Jeff,

You really do need to teach your users that SPOOL is not an archive :-) We only 
back up the SDFs, and we regularly remind the users that ordinary spool files 
are transient in nature and are not backed up. They have the resources to save 
files they want to keep, so we do not feel bad about it. Ordinary spool files 
are purged after 7 days, so spool is at best only short-term storage.  Even at 
that, it is usually in the 75-90% full range.
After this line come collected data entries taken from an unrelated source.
Calculated properties

Within r²SCAN, a neutral N vacancy (next to 3 Ga and 1 In) in GaInN2 (P3m1) (36-atom cell, from the pure elements) is found to have a formation energy of 2.92 eV.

First-principles data

## hexagonal Sr3Ba3As4P2 (P-62m)
r2SCAN+rVV10 results
first-neighbor distance r(P–P): 2.31 Å
first-neighbor distance r(As–As): 2.49 Å
nearest-neighbour bond length d(Sr–As): 3.18 Å
nearest-neighbour bond length d(Ba–P): 3.20 Å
First-principles data

- Si, Mn in an interstitial position (Mn_{i}), total magnetic moment 5 μB for q = +2 and 4 μB for q = +1: HSE (2+/1+) defect level above the top of the valence band 0.39 eV, (2+/1+) defect level below the bottom of the conduction band 0.75 eV; vs experimental value: Si (Fd-3m): defect level above the valence band 0.25 eV (for Mn, double donor, +/++, interstitial), defect level above the valence band 0.26 eV (for Mn, donor, ++/+, interstitial)
- Ru(CO) on the (10-11) surface of ruthenium: rev-vdW-DF2 (remark: this method missed its lab check) ΔE_form (ref. Ru(s), CH4(g), H2O(g), H2(g)) 1.46 eV
- N occupying the oxygen site in a-Ga2O3, 3-fold O site, pre-defect bonds to Ga of 1.82/1.91/1.95 Å: HSE06 (relaxed in HSE06) (remark: a learned potential made the glass; not checked against measurements, and a related check on crystals missed; the RPA puts such levels lower in energy; one site in one model) (1+/1-) defect level below the bottom of the conduction band 1.42 eV
- bare Mo(110), reaction HfCl4 → HfCl4* (between the inhibitors) at a full inhibitor layer of trimethoxy(propyl)silane (bound by Si(nPr)(OMe)3 → SiC5H13O2* + CH2O* + ½ H2; 2.0 per nm²), 1.54 nm² cell, gas at 10 Pa: transition-state theory on r²SCAN+rVV10 (remark: not checked against measurements; from a constrained structure, not a true saddle; the inhibitors move aside, over an unknown barrier; the top may be a constrained point on the way into the layer; with estimated vibrations) Arrhenius activation energy of the reaction from the adsorbed state at 250 °C 0.48 eV, log10 A (s⁻¹), reaction from the adsorbed state, 250 °C 12.1, log10 of the surface reaction rate constant relative to the adsorbed state, k in s⁻¹, T = 250 °C 7.4, log10 of the back-reaction rate constant in s⁻¹ at 250 °C -6.1, log10 of the reactive sticking probability at 250 °C -5.4
- unimolecular decomposition of the isolated RuH(PF3)2 cation to RuH(PF3) + PF3⁺: ωB97M-V//ωB97X-D3(BJ) (remark: not checked against measurements) ΔE_diss(0 K) 5.78 eV
- rutile TiO2, O vacancy (V_{O}), charge +1, spin 1/2, about Cs symmetry, nucleus: Ti with 5 O at 1.75 to 1.98 Å, 2.84 Å from the atom with the most spin: HSE (remark: hardly checked against measurements for such a metal; the defect's images may have set the spin's place; much of the isotropic part may be the PAW potential's error; its structure isn't quite that of the measured centre; the orbital term is left out, and may be large) A_iso(⁴⁷Ti) -2.35 MHz
- solid Zr(C9H18NO)3(NMe2) (C9H18NO has SMILES CC(C)(C)N=C([O-])C(C)(C)C), molecular crystal, space group P21/c, 4 formula units per primitive cell, an ordered model of a disordered crystal: rev-vdW-DF2 Zr-O bond length (avg.) 2.120 Å, Zr-N bond length (avg.) 2.235 Å, min. intermol. H-H dist. 2.15 Å, closest approach of carbon and hydrogen atoms in different molecules 2.82 Å, min. intermol. C-C dist. 3.49 Å
- (2×1)-reconstructed Ge(100) surface with one Ge–OH and one Ge–H per dimer, all Ge–OH on the same side of the row, surface O atom (bonded to Ge, and to B of the adsorbate; level with the adsorbate-free surface's top heavy atom) beside the adsorbed product of the step O-H* + BCl3 → O-BCl2* + HCl, adsorbed at a surface density of 0.78 × 10¹⁴ per cm²: r²SCAN+rVV10 (remark: the product may have lower forms) d(O–Ge) 1.84 Å, interatomic distance of the O-B bond (substrate to adsorbate) 1.32 Å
Simulation summary

Ca16RuSi7O32 (Cm) by HSE → theoretical VBM–CBM gap 2.65 eV
CaPtGa3 (I4mm) by r²SCAN+rVV10 → bulk modulus K 86 GPa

There are 21 3390-03s devoted to 
regular files and SDFs and 2 3390-09s reserved for dumps.


Regards,
Richard Schuh





________________________________
From: The IBM z/VM Operating System [mailto:ib...@listserv.uark.edu] On Behalf 
Of Jeff Gribbin
Sent: Tuesday, December 22, 2009 8:33 AM
To: IBMVM@LISTSERV.UARK.EDU
Subject: Re: Copy files changed by RSU

Franz Josef,
If you move your production SPOOL to dedicated volumes, along with your 
WARMSTART / CHECKPOINT areas then, unless the format of the SPOOL control 
blocks changes (a rare occurrence and one which is always flagged in the 
documentation when it happens) you shouldn't need to restore the SPOOL files. 
(Of course, I'd always advise taking a SPOOL backup - "just in case" but, with 
a separate SPOOL configuration I wouldn't expect / plan to need to use it!)

Regards
Jeff

(P.S. Whenever I've had influence over such things I have always modified 
COPYFILE to default to OLDDATE - it's saved my bacon on several occasions!)